How to Build a Time Machine
I’m a director. At miano.tv we are visual storytellers creating corporate videos, customer testimonials, television commercials, historical documentaries and more. I’ve been fortunate enough to do what I love – directing – for my entire professional career. My work has been seen across the United States and around the world.
Preserving history through documentaries is perhaps what brings me the most joy as a director. Frankly, I was never really into history. “History” was a class in school where you had to read a “history book” and then you were quizzed on what you learned. It wasn’t until I directed my first documentary that I realized how fascinating and outright fun history can be! History is not simply what some scholar writes in a book or an agreed upon account of the past – to be memorized, quizzed on and forgotten.
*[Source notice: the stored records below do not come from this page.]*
DFT results

Compound; Space group; Method; Result
KGa2VO6; C2/c; DFT (r2SCAN); "electric field gradient (EFG) Vzz at potassium nuclei 1.88 ×10²¹ V/m²; K-site field-gradient asymmetry parameter 0.64; K quadrupolar coupling magnitude 2.74 MHz; max. NQR freq. (K) 1.46 MHz; electric field gradient (EFG) Vzz at gallium nuclei -3.30 ×10²¹ V/m²; Ga-site field-gradient asymmetry parameter 0.85"
BaSr2(AsO4)2; R-3m; DFT (r2SCAN); "electric field gradient (EFG) Vzz at barium nuclei -21.9 ×10²¹ V/m²; Ba-site field-gradient asymmetry parameter 0.00; Ba quadrupolar coupling magnitude 125 MHz; max. NQR freq. (Ba) 62.4 MHz; electric field gradient (EFG) Vzz at strontium nuclei -5.09 ×10²¹ V/m²; Sr-site field-gradient asymmetry parameter 0.00"
ordered Hg0.5Zn0.5Te; P-4m2; r2SCAN+rVV10; "electric field gradient (EFG) Vzz at zinc nuclei 1.14 ×10²¹ V/m²; Zn-site field-gradient asymmetry parameter 0.00; Zn quadrupolar coupling magnitude 3.37 MHz; max. NQR freq. (Zn) 1.01 MHz; electric field gradient (EFG) Vzz at tellurium nuclei -3.78 ×10²¹ V/m²; Te-site field-gradient asymmetry parameter 0.32"
Ag3Te2Cl; P-1; r2SCAN+rVV10; "electric field gradient (EFG) Vzz at chlorine nuclei -3.78 ×10²¹ V/m²; Cl-site field-gradient asymmetry parameter 0.72; Cl quadrupolar coupling magnitude 7.47 MHz; max. NQR freq. (Cl) 4.05 MHz"
Sc4Mg3Co2; P2/m; DFT (r2SCAN); "electric field gradient (EFG) Vzz at cobalt nuclei 3.01 ×10²¹ V/m²; Co-site field-gradient asymmetry parameter 0.97; Co quadrupolar coupling magnitude 30.6 MHz; max. NQR freq. (Co) 5.89 MHz"
RhPd2Sb4; C2/m; DFT (r2SCAN); "electric field gradient (EFG) Vzz at rhodium nuclei -2.21 ×10²¹ V/m²; Rh-site field-gradient asymmetry parameter 0.80; electric field gradient (EFG) Vzz at palladium nuclei -2.59 ×10²¹ V/m²; Pd-site field-gradient asymmetry parameter 0.78; Pd quadrupolar coupling magnitude 41.3 MHz; max. NQR freq. (Pd) 11.3 MHz"
TiVCrFe; P4mm; DFT (r2SCAN); "electric field gradient (EFG) Vzz at titanium nuclei 0.47 ×10²¹ V/m²; Ti-site field-gradient asymmetry parameter 0.00; Ti quadrupolar coupling magnitude 2.83 MHz; max. NQR freq. (Ti) 0.607 MHz; electric field gradient (EFG) Vzz at vanadium nuclei 0.02 ×10²¹ V/m²; electric field gradient (EFG) Vzz at chromium nuclei 2.38 ×10²¹ V/m²"
Y4CP; C2/c; r2SCAN+rVV10; "electric field gradient (EFG) Vzz at carbon nuclei -0.18 ×10²¹ V/m²; C-site field-gradient asymmetry parameter 0.07; electric field gradient (EFG) Vzz at phosphorus nuclei -1.81 ×10²¹ V/m²; P-site field-gradient asymmetry parameter 0.50"
La3SbP2; Immm; r2SCAN+rVV10; "electric field gradient (EFG) Vzz at antimony nuclei -2.16 ×10²¹ V/m²; Sb-site field-gradient asymmetry parameter 0.66; Sb quadrupolar coupling magnitude 28.3 MHz; max. NQR freq. (Sb) 7.92 MHz; electric field gradient (EFG) Vzz at phosphorus nuclei 0.90 ×10²¹ V/m²; P-site field-gradient asymmetry parameter 0.10"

History is our story and it is as fascinating and diverse as each of us.
By now you are asking: “What does any of this have to do with Rhodia paper?” Well, nothing… And everything.
Early on in the process of researching our documentary The Worlds Greatest Fair – about the 1904 World’s Fair – I was shown the diary of a young woman who visited the fair and who wrote about it in great detail. Her name was Laura Merritt.
Laura was likely a teenager when she visited the St. Louis World’s Fair with her family in 1904. She was born on the family farm near Cedar Rapids, Iowa. Like so many people, visiting the World’s Fair was a once-in-a-lifetime opportunity to experience the world. Laura wrote about that experience in her diary. Her accounts ultimately became part of the introduction and conclusion of our documentary. (Note: Unfortunately, since Rhodia didn’t exist in 1904, Laura didn’t use a Rhodia journal.)
Laura Merritt’s diary represents a physical connection to something that happened 110 years ago. The words written on each page were put there by a person who actually experienced that momentous event. Those same words typed on a computer and read in an email or a book would lose something very important and yet difficult to quantify. Laura’s words are not terribly substantive or poetic; her penmanship doesn’t exhibit a particularly artistic flair. There have certainly been more thorough accounts of the 1904 World’s Fair and thousands of photos exist that reveal more detail. But Laura’s handwritten diary is more than an account of an event. It is a time machine. Seeing those carefully handwritten words, feeling the paper as you turn the pages – the same pages that Laura turned over a century ago – transports the reader back in time.
I use fountain pens to write in my Rhodia A5 webnotebooks nearly every day. What I write is unlikely to ever be fodder for a documentary. In fact, I often write purely for the tactile experience; the words are sometimes unimportant. There is just something so enjoyable about writing on high quality paper… The pen seems to float across the page.
You may think that the act of physically writing is old fashioned and insignificant… If so, you’ve missed the point. You are depriving yourself of one of life’s simple pleasures and a uniquely human experience.
Close your laptop; turn off your computer. Grab a marvelous pen and some Rhodia paper and write! Tell your story – large or small – and you will create something far greater than text on a screen. You will create a time machine.